Our area of inspection is on the southern edge of Lake Okeechobee, the shallow, 750-square mile body of water - sometimes known as Florida's inland sea - that feeds water to the Everglade National Park to its south. Tonight we have two airboats and I am to accompany Blair Hayman. She will drive the boat, she says, while training a spotlight on alligators in the water. We wear headsets with microphones so we will be able to talk over the engine noise and I have a computer tablet where I will enter the alligator data.

We fly across the waters and in and out of thick patches of saw-grass at alarming speed. But more astonishing than Ms Hayman's skill at the controls is her ability to spot the furtive alligators. Sometimes she needs only to spy a churning of the water. More often, it is pairs of eyes that give the animals away, burning orange-red in the light beam. Sometimes there are so many, they look like the cats' eyes that line the edge of a road, except that they suddenly go out when our boat approaches and the startled alligators dive.

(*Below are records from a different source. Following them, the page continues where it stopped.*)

First-principles data

compound	space group	case	theory	result	expt.
Li₈Zr₂N₅	#44	-	r2SCAN	formation enthalpy -0.85 eV/atom	-
paraelectric tin hexathiohypodiphosphate	-	-	r2SCAN+rVV10	energy change ΔE on losing sulfur as a solid 0.54 eV per S atom; first-step mass loss due to S release 26.1 %	-
EuPt₄Ge₂	#65	-	r2SCAN	mean atomic volume 17.9 Å³/atom	-
NaCaCrF₆	#163	-	PBEsol	mean atomic volume 13.3 Å³/atom	-
NaNiMnF₆	#1	-	r2SCAN+U	magnetic moment 0.00 Bohr magnetons per atom	-
RbCuO₂	#47	-	HSE06	theoretical band-gap energy 2.51 eV	-
La2MnAlO6	Pmc21	-	r2SCAN+U	formation enthalpy -3.35 eV/atom	-
KB₅O₇(OH)₂	#14	-	r2SCAN+rVV10	mean atomic volume 10.2 Å³/atom	volume = 10.90 Å³/atom (100 K, diffraction)
Hg2PtI6	P-1	gap: HSE06, wavelength: 589, thickness: 500	r2SCAN with independent particles and HSE06's gap	polarization anisotropy of the absorption onset 0.18 eV; absorption coefficient at 589 nm 0.00 per μm; theoretical maximum solar cell efficiency for a film 500 nm thick 11.7 %; ε∞ (IPA) 6.45	-
ScAl₂CON	#166	-	r2SCAN	mean atomic volume 11.1 Å³/atom	-
KNaSiO₃	#157	-	r2SCAN	mean atomic volume 15.1 Å³/atom	-
Eu₃Br₅Cl	#44	-	r2SCAN+rVV10	formation enthalpy -2.38 eV/atom	-
lead metatantalate	#162	-	HSE06	theoretical Eg^dir 4.42 eV	-
K₃Zn₂F₇	#139	-	r2SCAN+rVV10	r2SCAN full-QHA average linear CTE at 300 K 20.3 ppm/K; proportion of the positive part of the thermal expansion coefficient α at 300 K cancelled by phonons with Grüneisen parameter γ < 0, from the r2SCAN functional 2 %	-
Na₃CdNi₄O₈	#12	-	r2SCAN	formation enthalpy -1.32 eV/atom	-
MnHAsO₃	#2	-	r2SCAN+U	highest magnetic moment on any atom 3.99 μ_B; spontaneous magnetization 0.00 T; FM stabilisation energy against the most favourable competing order -8 meV per magnetic atom	-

When finally we return to the boat-ramp a little after midnight, the trip is declared a success. I have avoided dropping my computer overboard - not even when an encounter with rocks almost catapulted the both of us out of our seats - and I have recorded sightings of more than 500 alligators, from tiddlers barely 3ft long to monsters of 11ft or over. On Mr Hord's boat, he has had a similarly fruitful night. The data should concur with his general observation that in this area the alligator population is stable.

The primary reason for observing population levels is to determine the number of licenses Mr Hord will issue for the short public alligator-hunting season that begins in late August. But today it also allows him to dispel another myth that has taken hold, that the alligator numbers are exploding and hence the upswing in attacks.

Again, people are looking at the problem backwards. It is not the alligator population that is rising. "The number of alligator attacks may have gone up, but the proportion of people being attacked hasn't," Mr Hord says. "There's just a lot more people here. And everyone wants to be living around water, on the lakes and canals and streams, and the alligators are there too."

Back at Ricky Kramer's place, Domenico Caporicci, an incongruously dapper man in Chanel sunglasses and a pressed shirt, watches as the alligator carcasses are piled up in the trailer behind his four-wheel-drive Chrysler. Soon, he will drive them to a skinning plant about an hour away. And then what? He smiles and points to the animals, death throes jerking their limbs. "They are all going to Gucci."